In a trip to south China's Guangxi Zhuang Autonomous Region last month, vice premier Zhang Gaoli said China will seek to maintain "medium-high speed growth" and improve its economic growth quality. Like in previous five-year plans, a GDP growth target is likely to be included.

Market estimates that the growth target for 2016-2020 will be put between 6.5 and 7 percent. Xin Ming, a professor from Party School of the CPC Central Committee, said setting a growth range rather than a definitive number will give the leadership more leeway to steer the economy towards structural reform.

China is aiming to double its 2010 GDP and people's income by 2020. A growth rate of around 7 percent would keep China on track to meet that goal. Xin said if the Chinese economy can truly bring about structural reform in the next several years, even a 6.5 percent GDP growth, a worst-case scenario, is acceptable.

"A restructured economy will also have less pressure on the environment," added Xin. Previously, the 12th five-year-plan (2011-2015) set an average annual growth target of around 7 percent.

The National Bureau of Statistics estimated earlier this month that China's annual economic growth will be just a little less than 8 percent during the 12th five-year plan period.

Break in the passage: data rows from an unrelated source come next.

NaTaO3(120) (orthorhombic perovskite type) covered by CuPd(110) by ML-r²SCAN+rVV10 (remark: this method failed a lab check) → reversible work per unit area to separate the interface into two free surfaces 0.82 J/m²
BLu2Co4N9 (space group P3m1, no. 156) by ML-DFT-r2SCAN → formation energy per atom -0.44 eV atom⁻¹
SrAcTiO4 (space group I4mm, no. 107) by ML-r²SCAN+U → formation energy per atom -3.41 eV atom⁻¹
Rh8Ni23Cu (space group P4/mmm, no. 123) by ML-DFT-r2SCAN → formation energy per atom 0.03 eV atom⁻¹
c-BN(110)–AuCu interface by ML-r²SCAN with HSE06 band edges (remark: this method failed a lab check) → n-type Schottky barrier 2.52 eV
PbP2O6 (space group P-31m, no. 162) by ML-DFT-r2SCAN → static dielectric constant 18.0
MgFeOF3 (space group P21/m, no. 11), (10-1)-oriented surface by ML-r²SCAN+U → valence band maximum below the vacuum level 7.06 eV
CaZn3Si9As6S10 (space group C2) by ML-r²SCANh → static dielectric constant 9.2
Fe3Hg2C4 (space group Immm, no. 71) by ML-DFT-r2SCAN → bulk modulus 90 GPa
Te2PI4Cl (space group Pnnm, no. 58) by ML-r²SCAN+rVV10 → formation energy per atom -0.16 eV atom⁻¹
GaSe(0001) (P-6m2) on trigonal HfS2(0001) by ML-r²SCAN+rVV10 with HSE06 band edges → hole barrier from the film into the substrate 1.33 eV
NaFeO2 (space group P63mc), (10-10) surface by ML-DFT-r2SCAN → surface formation energy 0.77 J/m²
film of cubic Li(110) on orthorhombic ZrGeTe4(010) by ML-r²SCAN+rVV10 (remark: this method failed a lab check) → work per unit area to separate the interface into two free surfaces 1.23 J/m²
Mn2Ni9Zn (space group P4/mmm, no. 123), neutral nickel vacancy, Ni-rich regime by ML-DFT-r2SCAN → formation energy 1.61 eV
In in the Al matrix (T = 450 K) by ML-DFT-r2SCAN → ΔG_seg (bulk → GB) -0.52 eV
shandite-type Co3InSnS2, calculated at 300 K by ML-DFT-r2SCAN → lattice thermal conductivity κ_pure of isotopically pure material 5.4 W/(m·K)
Ag2AlGeLa in P4/nmm, (103) face by ML-r²SCAN -> work function 3.87 eV
film of SrMg2Bi2 (0001) on KSmS2 (0001) by ML-r2SCAN+rVV10 (remark: this method failed a lab check) -> W_sep 0.26 J m⁻²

Between 2011 and 2014, the economy expanded by an annual rate of 8 percent, the bureau said. The country's growth during this period contributed to more than 25 percent of total world economic growth. In an earlier statement issued this month, the Political Bureau said the Chinese people made "major progress" in development during the 12th five-year plan period.

It said the new economic program for 2016-2020 is "crucial to China's goal of building a moderately prosperous society in all respects by the centennial anniversary of the founding of the CPC."

Analysts say the 13th Five-Year Plan, in the face of the new normal, must underpin development as top priority and continue to carry out the "Four Comprehensives" strategy: comprehensively building a moderately prosperous society, comprehensively deepening reform, comprehensively implementing rule of law, and comprehensively strengthening Party discipline.

Ma Guangyuan, a Beijing-based economist, said the meeting may discuss further measures to stabilize the economy. "Maintaining growth is not a problem for China because fundamentals of the Chinese economy have not changed." But rather than just setting a GDP growth target, China needs to think more about how to find new economic growth engines, said Ma.

"Growth targets in the five-year plan can only provide guidance, but should not become a shackle to economic and reform measures." "After all, it is difficult to accomplish many tasks, for instance, building an innovation-driven economy, in only five years," said Ma.

Ma also said that efforts should be made to solve old problems such as transition to a consumer-driven economy, lagging fiscal and tax reform, measures to prevent financial risks, environmental protection and letting the people have a larger share of economic growth results.

Meanwhile, Sean Miner, a researcher at the Petersen Institute for International Economics, said the 13th five-year-plan should also focus on enterprise reform, with more transparency and getting away from preferential treatment for state-owned enterprises, while shrugging off undue concern over the world's second largest economy.

"China's growth rate is slowing down, but in relative terms, it's still growing much faster than most industrial countries," he said.